In the Global War and Pacific scenarios:

       Japan - adds 10 BRPs to its BRP base and level

Tensions: Tension levels are not tracked and effective tension rolls are not made -- the historical tension levels are set out in the Historical Events Chart. Once Germany is at war with the U.S., USAT are set to 50 and the USAT from the Historical Events Chart is ignored.

National Capabilities

The historical campaign game BRP levels, growth rates, starting force pool levels and additions, unit construction limits, basic airbases and replacements are set out on the historical force record sheets. Use the full set of sheets for a Historical Global War campaign. For a Historical European scenario, use only the European sheets (Italy/Germany, France/Britain, the European columns of the Russian sheet, and US/European). For a Historical Pacific scenario, use only the Pacific sheets (Japan, Britain/China, the Pacific columns of the Russian sheet, and US/Pacific).

The standard scenario cards, which contain the Naval Construction Charts and space for allowable builds, isolated units and minor country units, should be used to keep track of units which are currently in play. Use the Global War, European, or Pacific campaign game sheets as appropriate.

Declarations of War: Major powers are free to declare war as they wish, subject to the normal restrictions, with the following exceptions:

       Germany and Italy may not declare war on Spain.

       Germany must declare war on Russia in Summer 1941.

       Japan must declare war on the U.S. and Britain in Winter 1941, and may make no other declarations of war prior to that turn.

       Russia may declare war on Japan in Summer 1945, but not before, regardless of the relative sizes of the Siberian and Manchurian garrisons.

Russian Siberian Garrison: Russia transfers one 3-5 armor unit, two 3-3 infantry units and one AAF from Siberia to Europe in response to the German attack in Summer 1941. These units are included on the European Russian force pool chart, but not on the Pacific Russian force pool chart. In the Global War and European scenarios, these units begin in the Urals box; Russia may SR these units onto the European mapboard during the Russian Fall 1941 redeployment phase.

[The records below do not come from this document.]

First-principles data

Within r²SCAN+SOC, p-type carriers in Ag₂SeO₄ (silver selenate) in No. 70 (remark: The undoped crystal's own electrons and holes change the coefficient by 10 μV/K or more up to 10¹⁸ per cm³ at 600 K and up to 10¹⁹ at 900 K, and the second set's often at heavier doping and lower temperature too. Those values, of which some even have their sign reversed, hang on the gap, and on giving electrons and holes the same relaxation time. r2SCAN usually makes a gap too narrow. HSE06 gives these bands a gap of 2.16 eV) is found to have a (PF/τ)_max (300 K) of 19 ×10¹⁰ W/(m K² s), a (PF/τ)_max (600 K) of 23 ×10¹⁰ W/(m K² s) and a (PF/τ)_max (900 K) of 24 ×10¹⁰ W/(m K² s).
CdI2-type nickel dioxide was studied in r²SCAN+U+rVV10, where its ΔE_f equals -0.67 eV atom⁻¹.
Within HSE, RhFe₃Zn₂O₈ in No. 166 is found to have a high-frequency relative permittivity of 5.01, an index of refraction (n) of 2.24, a birefringence magnitude of 0.105, a reflectance R (hν < E_g) of 0.146 and an electronic polarizability of 20.7 Å³ per formula unit.
In₃O₃N in No. 166 (at a temperature of 600 K) was studied in r²SCAN, where its median free path of the heat carriers equals 92 nm, its v_median of heat-carrying phonons equals 2.9 km/s and its median τ of heat-carrying phonons equals 28 ps.
In₂Te₂S in No. 44 was studied in r²SCAN+rVV10 and r²SCAN, where its vibrational frequency with the highest IR intensity equals 333 cm⁻¹, its intensity of the strongest IR band equals 473 km/mol, its IR intensity summed over all modes equals 1128 km/mol and its highest polar LO phonon frequency equals 359 cm⁻¹.
Within r²SCAN, Co₂CaAs₂ in No. 139 is found to have a 298 K rms displacement ⟨u_c²⟩^(1/2) of calcium atoms of 0.092 Å, a root-mean-square displacement of calcium perpendicular to the c axis at 298 K of 0.087 Å, a 298 K rms displacement ⟨u_c²⟩^(1/2) of cobalt atoms of 0.089 Å, a root-mean-square displacement of cobalt perpendicular to the c axis at 298 K of 0.074 Å, a 298 K rms displacement ⟨u_c²⟩^(1/2) of arsenic atoms of 0.082 Å and a root-mean-square displacement of arsenic perpendicular to the c axis at 298 K of 0.072 Å.
Within r²SCAN, Cd₂MgS₃ in No. 36 (remark: signs depend on the cell's orientation) is found to have a piezoelectric strain constant d15 of -12.7 pC/N, a piezoelectric strain constant d24 of -12.7 pC/N, a piezoelectric strain constant d31 of -4.9 pC/N, a piezoelectric strain constant d32 of -5.0 pC/N and a piezoelectric strain constant d33 of 9.8 pC/N.
Within r²SCAN, W₂Zn₂SrBa₃O₁₂ in No. 160 (remark: signs depend on the cell's orientation) is found to have an ionic part of the EO coefficient r22 of 0.64 pm/V, an ionic part of the EO coefficient r33 of -0.60 pm/V, an ionic part of the EO coefficient r51 of 0.55 pm/V and an ionic part of the EO coefficient r13 of 0.35 pm/V.
V₈MgO₂₀ in No. 6 was studied in r²SCAN+U+rVV10, where its rms displacement of Mg along the a axis at 298 K equals 0.107 Å, its root mean square displacement (RMSD) of Mg along the crystallographic b axis at 298 K equals 0.104 Å, its 298 K rms displacement ⟨u_c²⟩^(1/2) of magnesium atoms equals 0.094 Å, its rms displacement of V along the a axis at 298 K equals 0.082 Å, its root mean square displacement (RMSD) of V along the crystallographic b axis at 298 K equals 0.069 Å and its 298 K rms displacement ⟨u_c²⟩^(1/2) of vanadium atoms equals 0.102 Å.
P-type carriers in 2H-molybdenum sulfide selenide was studied in HSE06+SOC, where its (PF/τ)_max (300 K) equals 3.8 ×10¹⁰ W/(m K² s), its (PF/τ)_max (600 K) equals 12 ×10¹⁰ W/(m K² s) and its (PF/τ)_max (900 K) equals 25 ×10¹⁰ W/(m K² s).
Electrons in Ca4AsPO in I4mm was studied in r²SCAN+SOC, where its thermopower S with 1e+18 carriers/cm³ at 600 K equals -463 μV K⁻¹, its thermopower S with 1e+19 carriers/cm³ at 600 K equals -270 μV K⁻¹ and its thermopower S with 1e+20 carriers/cm³ at 600 K equals -107 μV K⁻¹.
P-type carriers in PdMgSr₃O₆ in No. 167 was studied in r²SCAN+SOC, where its thermopower S with 1e+18 carriers/cm³ at 900 K equals 822 μV K⁻¹, its thermopower S with 1e+19 carriers/cm³ at 900 K equals 623 μV K⁻¹, its thermopower S with 1e+20 carriers/cm³ at 900 K equals 425 μV K⁻¹ and its thermopower S with 1e+21 carriers/cm³ at 900 K equals 228 μV K⁻¹.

British Home Garrison (Global War and European scenarios): Beginning the turn France surrenders and continuing through Spring 1942, the Allied player must garrison Britain with at least 10 ground factors, 10 army air factors, and 50 naval factors. For each turn in which there are insufficient units in Britain at the end of the Allied player turn, the final outcome of the scenario is shifted one Victory Point in the Axis player's favor.

British Garrison of Gibraltar (Global War and European scenarios): Beginning the turn after France has surrendered, Britain must garrison Gibraltar with at least three ground factors. If this requirement is not met at the end of an Allied player turn, Spain activates as a German minor ally at the start of the following Axis player turn.

Shipbuilding (Global War and Pacific scenarios): All nations use the shipbuilding charts for the corresponding standard campaign game, which show the naval construction underway in Fall 1939. In the Global War and Pacific scenarios, the United States and Japan must also lay down the carriers and capital ships they historically started between Fall 1939 and their entry into the war. The Historical Events Chart gives these ships and their starting dates.

Japanese Manchurian Garrison (Global War and Pacific scenarios): Japan may reduce its Manchurian garrison from 45 BRPs to 30 BRPs in Summer 1941. Japan must maintain a 30 BRP garrison until Summer 1945 or until Japan declares war on Russia, whichever comes first.

Japanese Forts (Global War and Pacific scenarios): Japan may not build forts until Winter 1941.

United States Navy (Global War and Pacific scenarios): The Yorktown, which begins in the Atlantic, must be transferred to the Pacific Fleet as soon as there are sufficient ships available for it to be assigned to a carrier TF. Likewise the Wasp, which is launched in the Atlantic in Winter 1939, must also be transferred to the Pacific Fleet as soon as it can be assigned to an additional carrier TF. See 51.25 for rules on pre-war U.S. carrier TFs.

British Reinforcement of the Pacific Theater (Global War): Britain may not send any ground, air, or naval forces that would trigger a USAT decrease to the Pacific before Winter 1941.